▸ **EXERCISE REQUIREMENTS**: Say whether each statement agrees with the travel journal below, answering yes or no and quoting the deciding words exactly: (a) the bridge over the Vienne at Châtellerault is made of wood; (b) the cutlery looks better finished than it was in 1830; (c) the broken bolt was mended within the agreed time.

Fine, open country, corn and grass –
Aux Ormes at 11 3/4 – Neat, good little village, the
tool-box dropt off as we stopt à la poste, and getting the strap-holders sewed
on again delayed us 35 minutes –
Off again at 12 3/4 – Pretty river Vienne close right – Fine, broad,
wooded, corn (chiefly rye) and grass valley – Vines on the hillside (right) –
Sandy land all hereabouts – Not naturally fertile –
During this stage, (right)
observed 2 or 3 little white flags or poles as if for rail-road – Oats and
barley short and thin – Handsome stone bridge over the Vienne at Châtellerault,
and just after passing the bridge and the 2 old round towers at the end of
it, stop at the Poste, which is also the hotel Du Grand Monarque at 1 3/4 –
One of the main-bolts of the off back spring (fixed to
the bed of the under carriage) broken – What with the torment of blacksmiths to
mend this and women up against the carriage windows with cutlery, one had
enough to do, more especially as it rained (just began to rain) pretty
smartly –
Went into the hotel – Desired
the mistress to send for the man she herself employed on these occasions, and
in about 1/4 hour had agreed with him to do the job for 12/. + 1/. pour boire
for the workmen – To be done in 1 1/2 hour – Went afterwards twice to see that
all was going on right – It was good 2 1/2 hours before the job was done, and
then the men begged so hard, gave six sols over of pour boire –
Very heavy rain almost all the time – At least from 1 3/4 to 4 1/2, it rained
almost incessantly –
From 2 35/.. to 3 1/4 inked over
my travelling accounts from Friday (22nd instante mense up to now – Then half
asleep on the sofa – Then at 4 went (2nd time) to look after the carriage, then
ate a plate of (large-white) strawberries, Ann having had hers before –
Off again at 4 3/4 – Châtellerault seems a good town – Much improved – Much
new building since 1830 – Would not be teazed into buying any cutlery, but it
looks better finished and of a higher order of make than it was in 1830 – Nice
looking small penknives and scissors – Really looking like England – En sortant,
enter forest, which continues far towards La Tricherie, nice, neat, good little
village –
Fine country all today –
Walnut trees in good bearing along the road side, and now from La Tricherie are
fine, large healthy, handsome formed trees, like forest trees – Along the road
and at a little distance, park-like – The great quantity of poplars (Italian
and others, pruned to the very top, a striking feature ever since Paris –
indeed all over France?

▸ **MATERIAL SUPPLIED**:
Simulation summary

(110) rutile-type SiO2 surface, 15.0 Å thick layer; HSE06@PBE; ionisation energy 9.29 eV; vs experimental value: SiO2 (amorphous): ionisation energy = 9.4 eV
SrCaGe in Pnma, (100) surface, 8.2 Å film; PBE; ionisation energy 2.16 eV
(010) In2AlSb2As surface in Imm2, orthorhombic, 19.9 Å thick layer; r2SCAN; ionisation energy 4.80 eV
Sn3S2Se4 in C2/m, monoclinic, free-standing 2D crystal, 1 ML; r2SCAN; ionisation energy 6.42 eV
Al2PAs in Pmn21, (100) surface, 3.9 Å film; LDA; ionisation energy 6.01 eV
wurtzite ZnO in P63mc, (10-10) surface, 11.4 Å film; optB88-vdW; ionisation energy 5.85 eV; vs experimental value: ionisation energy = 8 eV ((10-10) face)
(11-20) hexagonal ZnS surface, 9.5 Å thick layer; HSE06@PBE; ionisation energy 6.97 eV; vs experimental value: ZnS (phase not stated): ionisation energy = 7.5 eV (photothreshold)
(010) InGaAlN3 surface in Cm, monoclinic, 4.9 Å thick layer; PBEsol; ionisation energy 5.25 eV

---

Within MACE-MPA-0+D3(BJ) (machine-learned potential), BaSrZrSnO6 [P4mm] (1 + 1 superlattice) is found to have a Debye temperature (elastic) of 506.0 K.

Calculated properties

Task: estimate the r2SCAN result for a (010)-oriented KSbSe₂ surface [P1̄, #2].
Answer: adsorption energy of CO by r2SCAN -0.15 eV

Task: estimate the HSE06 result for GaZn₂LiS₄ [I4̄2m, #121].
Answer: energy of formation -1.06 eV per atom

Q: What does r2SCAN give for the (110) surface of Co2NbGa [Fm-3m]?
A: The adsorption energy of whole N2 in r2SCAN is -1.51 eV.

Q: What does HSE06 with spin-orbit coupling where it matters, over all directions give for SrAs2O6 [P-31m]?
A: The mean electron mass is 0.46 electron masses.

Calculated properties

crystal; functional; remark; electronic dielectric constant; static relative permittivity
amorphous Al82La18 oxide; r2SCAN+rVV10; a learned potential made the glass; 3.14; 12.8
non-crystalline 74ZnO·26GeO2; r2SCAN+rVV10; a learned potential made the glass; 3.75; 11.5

▸ **RESPONSE AREA**:
(a) No: "Handsome stone bridge over the Vienne at Châtellerault".
(b) Yes: "it looks better finished and of a higher order of make than it was in 1830".
(c) No: "To be done in 1 1/2 hour", but "It was good 2 1/2 hours before the job was done".